Linux and Mac users should always use UTF-8, except when they try to load files saved in Windows computers.
Windows users should probably use Windows-1253, except when they want to load files saved in Mac/Linux or files containing non-latin chars (i.e. Russian).
Russian Windows users should probably use KOI8-R encoding, except when reading files saved from SocNetV (UTF-8)

#### Saving the network

To save the active network, just press Ctrl+S or click on the menu entry File > Save. By default, it will be saved in GraphML format.

If you like, you can export it to another supported format (menu Network > Export To). Note that some Supported Formats [Formats] are supported only for loading - not for saving.

Note
Each time you save a network, SocNetV saves the active relation.
By default, UTF-8 is used for writing files.
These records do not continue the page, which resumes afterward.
DFT results

Compound  Symmetry  System  Functional  Remark  Result
monoclinic Ga3B3As2Sb4  Cm, no. 8  -  HSEsol  doubtful: the step to a band edge, which was taken from another method's bands, may not hold here  theoretical Eg 0.0 eV
orthorhombic GeSi5  Imm2, no. 44  +1% uniaxial strain along [001]  CHGNet 0.3.0 (machine-learned potential)  without LO-TO splitting  highest phonon wavenumber at q = 0 (without LO–TO splitting) 385 cm-1
PbTeO3  P21/m  -1% uniaxial strain along [010]  r2SCAN+rVV10  -  theoretical Eg 2.6 eV
trigonal Ge3Si  P-3m1, no. 164  -  DFT-PBEsol  doubtful: the gap is so narrow that the bands may be crossed or inverted  theoretical Eg 0.1 eV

According to PBEsol0, Y2TaPO8 (Cm) (on the lattice of La2TaPO8) has a calculated smallest direct gap of 5.625 eV.
According to PBE+U, orthorhombic GeSi2O6 (C222) has a calculated smallest direct gap of 4.672 eV.
At the r2SCAN level, monoclinic AlGa2Sc3N6 (Cm) (+0.8% biaxial strain in the (100) plane) shows a calculated smallest direct gap of 2.760 eV.
According to vdW-DF, trigonal Zn5CdSeTe5 (P3m1) has a calculated smallest direct gap of 0.693 eV.
According to HSE06, monoclinic TiGe3O8 (C2/m) has a calculated smallest direct gap of 3.654 eV.
At the GW (G0W0@PBE) level, WMoO6 (Amm2) (+2% biaxial strain in the (001) plane) shows a calculated smallest direct gap of 2.340 eV.
According to r2SCAN, HfZrTi2O8 (Amm2) has a calculated smallest direct gap of 2.773 eV.
According to HSE06, trigonal ZrCe2S6 (P-3m1) (remark: doubtful: the step to a band edge, which was taken from another method's bands, may not hold here) has a calculated smallest direct gap of 1.058 eV.
At the HSE06 level, InGaPAs (R3m) shows a calculated smallest direct gap of 0.720 eV.
According to B3LYP, trigonal Ga2InBN4 (P3m1) (on the lattice of InAl2BN4) has a calculated smallest direct gap of 2.746 eV.
At the PBEsol level, rhombohedral NbLi7O6 (R3) shows a calculated smallest direct gap of 4.064 eV.
According to PBE0@PBE, rhombohedral Li5AuCl6 (R3) (+2.4% uniaxial strain along [0001]) has a calculated smallest direct gap of 4.839 eV.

Mn4Sb2O9 (space group P-3c1) by Meep, on r2SCAN with the gap of HSE06 -> wire-grid polarizer extinction ratio at 248 nm 2.8 dB, transmission of the wire grid at 248 nm 89 %
Ba3Ir2O9 (space group R-3c) by Meep, on r2SCAN with the gap of HSE06 -> wire-grid polarizer extinction ratio at 248 nm 7.8 dB, transmission of the wire grid at 248 nm 64 %
monoclinic Bi<sub>2</sub>Pd<sub>2</sub>Sr (space group P2<sub>1</sub>/m, monoclinic) by Meep, on r2SCAN -> wire-grid polarizer extinction ratio at 248 nm 23.6 dB, transmission of the wire grid at 248 nm 44 %
Ca4CoO6 (space group R-3c) by Meep, on r2SCAN+U with the gap of HSE06 -> wire-grid polarizer extinction ratio at 248 nm 11.0 dB, transmission of the wire grid at 248 nm 56 %
hexagonal MnY6Te2 (space group P-62m) by Meep, on r2SCAN -> wire-grid polarizer extinction ratio at 248 nm 26.2 dB, transmission of the wire grid at 248 nm 44 %
Fe4O5 (space group Cmcm) by Meep, on r2SCAN+U with the gap of HSE06 -> wire-grid polarizer extinction ratio at 248 nm 19.9 dB, transmission of the wire grid at 248 nm 51 %
monoclinic BiSb<sub>7</sub>Te<sub>12</sub> (space group C2/m, monoclinic) by Meep, on r2SCAN+rVV10 with the gap of HSE06 -> wire-grid polarizer extinction ratio at 248 nm 12.0 dB, transmission of the wire grid at 248 nm 41 %
tetragonal CuPd<sub>5</sub>P (space group P4/mmm, tetragonal) by Meep, on r2SCAN -> wire-grid polarizer extinction ratio at 248 nm 18.0 dB, transmission of the wire grid at 248 nm 42 %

This means SocNetV by default uses UTF-8 codec for all output textstreams, such as network files.

#### View or plot the adjacency matrix

The adjacency matrix of a network is a matrix where each element a(i,j) is equal to the weight of the edge from node i to node j.

If the nodes are not connected, then a(i,j)=0.

To view the adjacency matrix of a network, press F6.

By default, SocNetV displays the adjacency matrix as integer-valued only (although we do allow float weights).

You can optionally plot the adjacency matrix. Press Shift+F6 to see the plot.

Example: Adjacency matrix plot of a network

#### Use a known data-set

SocNetV can recreate known data sets. See Recreating famous data-sets.

#### Random network creation

SocNetV can create a random network for you based on a selected model. See Network Generation.

#### Web Crawler

SocNetV includes a simple web crawler. See Networks of webpages using the Web Crawler.

#### Printing and Exporting

To print the active network directly to your printer, press Ctrl+P.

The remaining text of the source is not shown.